TEXT SECTION -
──────────

Re: [midatlanticretro] Computer presentation/games
I was surprised your question did not get any replies. Of course there
is no obvious answer and thus some thought is required. :-)
Games - especially simple games that can be played without practice -
are the obvious demo for the PDP. Even today games continue to be the
come-on used at the gypsy computer shows today.
I never had a chance to sit down to really see what you had running this
year so I have no idea what games or programs you had running this year.
I think terminal-friendly text games like Wumpus and Trek would be
better than Adventure. I played both on VM/CMS and TSO using a Silent
700 thermal printing terminal. The effect can't be much different from
your teletype on the PDP.
For those who don't or can't relate to the games, a text editor/word
processor would be a good introduction to using a terminal for "serious
purposes" on a "limited" system. To you have something with the
capabilities of *early* WordStar? Sit someone down and open a file for
them to edit. Give them a cheat sheet of commands and ask them to
edit/enter some text. This would give people a taste of using such a
system in a business setting.
David Gesswein wrote:
> We have had several people commenting on using games for demonstrating
> computers. When working on my displays I've tried to figure out how to make
> a presentation that gives a reasonable view of the machine and
> I've found it hard to not fall back on games. This year with the TU10
> restoration being much more complex that originally expected I ran out of
> time for display preparation so games and copying files between the tapes
> was it.

──────────

PARTS OF THE EXERCISE -
a - Going by the message on computer presentation and games, explain in one or two sentences why David Gesswein's display this year came down to games and copying files between the tapes.
b - List every game that the message on computer presentation and games mentions by title.

──────────

Computed values

## SrPd$_{6}$In$_{6}$ [C2/m, No. 12], neutral Pd interstitial ($\mathrm{Pd_{i}}$), 26-atom cell, from the pure elements
PBEsol results
formation enthalpy: 0.9 eV

## Ag$_{4}$InBi [F-43m, No. 216], neutral Bi on the Ag site (BiAg), 24-atom cell, from the pure elements
N12 results
formation enthalpy: 0.4 eV

## H3OBr, neutral O vacancy in a sheet, 35-atom cell, from the pure elements
r2SCAN results
formation enthalpy: 4.7 eV

## Sb4STe5, neutral Sb vacancy (site 3 of 4) in a sheet, 20-atom cell, from the pure elements
PBEsol results
remark: doubtful
formation enthalpy: 2.1 eV

## InGa4AlN6 [R3], neutral Al-on-Ga antisite (site 2 of 2), 24-atom cell, from the pure elements
SCAN results
remark: doubtful: it includes the strain energy of another functional's geometry
formation enthalpy: -2.2 eV

## TaNb$_{2}$MoCo$_{12}$ [I4mm, No. 107], neutral Co vacancy (VCo) (site 2 of 4), 32-atom cell, from the pure elements
PBEsol results
formation enthalpy: 2.1 eV

## VAl4O7 [Cmcm], neutral V vacancy, 48-atom cell, from the pure elements
PBEsol results
formation enthalpy: 0.9 eV

## VPd$_{5}$As [P4/mmm, No. 123], neutral As vacancy ($\mathrm{Vac_{As}}$), 28-atom cell, from the pure elements
SevenNet-l3i5 (machine-learned potential) results
formation enthalpy: 2.3 eV

## In$_{2}$Ga$_{2}$S$_{3}$Se$_{3}$ [C2, No. 5], neutral In on the Ga site (InGa), 30-atom cell, from the pure elements
r²SCAN+D4 results
remark: doubtful: it includes the strain energy of another functional's geometry
formation enthalpy: -0.3 eV

## In$_{3}$Al$_{3}$P$_{4}$Sb$_{2}$ [P1, No. 1], neutral P vacancy (VP) (site 2 of 4), 24-atom cell, from the pure elements
r2SCAN results
formation enthalpy: 3.5 eV

## FeGaAl [I4mm, No. 107], neutral Al on the Fe site (AlFe), 27-atom cell, from the pure elements
SevenNet-0 (machine-learned potential) results
formation enthalpy: 1.5 eV

## La$_{2}$Cu$_{4}$Zn$_{3}$In [P-4m2, No. 115], neutral Cu vacancy (VCu) (site 2 of 3), 30-atom cell, from the pure elements
PBEsol results
formation enthalpy: 0.4 eV

## ZrMoS$_{2}$Te$_{2}$ [P3m1, No. 156], neutral S vacancy (VS) (next to 3 Zr), 24-atom cell, from the pure elements
r2SCAN results
remark: doubtful: it includes the strain energy of another functional's geometry
formation enthalpy: 3.3 eV

## Ni6AgS8 [R-3], neutral S vacancy (next to 4 Ni), 30-atom cell, from the pure elements
HSE06 results
remark: doubtful: it includes the strain energy of another functional's geometry
formation enthalpy: 0.5 eV

## Ca$_{2}$AgCu$_{4}$As$_{3}$ [P-4m2, No. 115], neutral Cu on the As site (CuAs) (4-fold site), 30-atom cell, from the pure elements
HSE06 results
remark: doubtful: it includes the strain energy of another functional's geometry
formation enthalpy: 1.4 eV

## Y4Ru3Rh [P4/mmm], neutral Rh vacancy, 32-atom cell, from the pure elements
r2SCAN results
formation enthalpy: 1.7 eV

## CrIr$_{2}$ [P-62m, No. 189], neutral Ir vacancy (VIr) (13-fold site), 27-atom cell, Cr-rich
PBEsol results
formation enthalpy: 2.6 eV

## SrAg6Zn6 [C2/m], neutral Zn vacancy (site 1 of 2), 26-atom cell, from the pure elements
PBEsol results
formation enthalpy: 0.9 eV

## Hf$_{2}$CoNiSi$_{2}$ [R3m, No. 160], neutral Ni on the Si site (NiSi) (next to 3 Co and 1 Ni), 24-atom cell, from the pure elements
r²SCAN+rVV10 results
remark: doubtful: it includes the strain energy of another functional's geometry
formation enthalpy: 2.4 eV

## MoSSe [Pmma, No. 51], neutral S on the Se site (SSe), 24-atom cell, from the pure elements
PET-MAD-S 1.6+D3(BJ) (machine-learned potential) results
formation enthalpy: -0.5 eV

## CaLaCuSSe$_{2}$ [Cmcm, No. 63], neutral S vacancy (VS), 36-atom cell, from the pure elements
PBEsol results
formation enthalpy: 4.2 eV

## Ir3Cu [P4/mmm], neutral Cu vacancy, 32-atom cell, Cu-rich
r²SCAN+SOC results
formation enthalpy: 1.7 eV

## Ru$_{6}$GeSi$_{5}$ [Pmmm, No. 47], neutral Ru vacancy (VRu) (14-fold site), 24-atom cell, from the pure elements
PBEsol results
formation enthalpy: 2.2 eV

## NaAgF$_{2}$ [P6$_{3}$/mmc, No. 194], neutral F vacancy (VF), 32-atom cell, from the pure elements
r2SCAN results
remark: doubtful: it includes the strain energy of another functional's geometry
formation enthalpy: 4.3 eV

## Co$_{4}$Cu [I4/mmm, No. 139], neutral Co vacancy (VCo) (next to 12 Co), 25-atom cell, Cu-rich
PBEsol results
formation enthalpy: 2.2 eV

## La4Ge3 [I-43d], neutral Ge vacancy, 28-atom cell, Ge-rich
BLYP results
remark: doubtful: it includes the strain energy of another functional's geometry
formation enthalpy: 2.5 eV

## La4Sb3O4 [C2], neutral O vacancy (site 2 of 3), 33-atom cell, from the pure elements
r2SCAN results
remark: doubtful: it includes the strain energy of another functional's geometry
formation enthalpy: 6.1 eV

## Pd$_{4}$Zn$_{2}$GaSn [P4/mmm, No. 123], neutral Pd vacancy (VPd), 32-atom cell, from the pure elements
r²SCAN+SOC results
formation enthalpy: 1.0 eV

## La$_{3}$Pd$_{4}$ [R-3, No. 148], neutral O interstitial ($\mathrm{O_{i}}$), 28-atom cell, Pd-rich
PBEsol results
formation enthalpy: -3.6 eV

## InGa7Sb8 [Pmm2], neutral Sb vacancy (site 4 of 6), 32-atom cell, from the pure elements
r2SCAN results
remark: doubtful: it includes the strain energy of another functional's geometry
formation enthalpy: 3.6 eV

## Ag$_{4}$SnBi [F-43m, No. 216], neutral Ag vacancy (VAg), 24-atom cell, from the pure elements
PBEsol results
formation enthalpy: 0.7 eV

## TiPt$_{2}$CuAl$_{2}$ [P2/m, No. 10], neutral Ti on the Pt site (TiPt) (13-fold site), 36-atom cell, from the pure elements
r²SCAN+SOC results
remark: doubtful: it includes the strain energy of another functional's geometry
formation enthalpy: 0.6 eV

──────────

RESULTS FOR THE EXERCISE -
a - The TU10 restoration was much more complex than originally expected. As a result, he ran out of time for display preparation.

b - Wumpus, Trek and Adventure.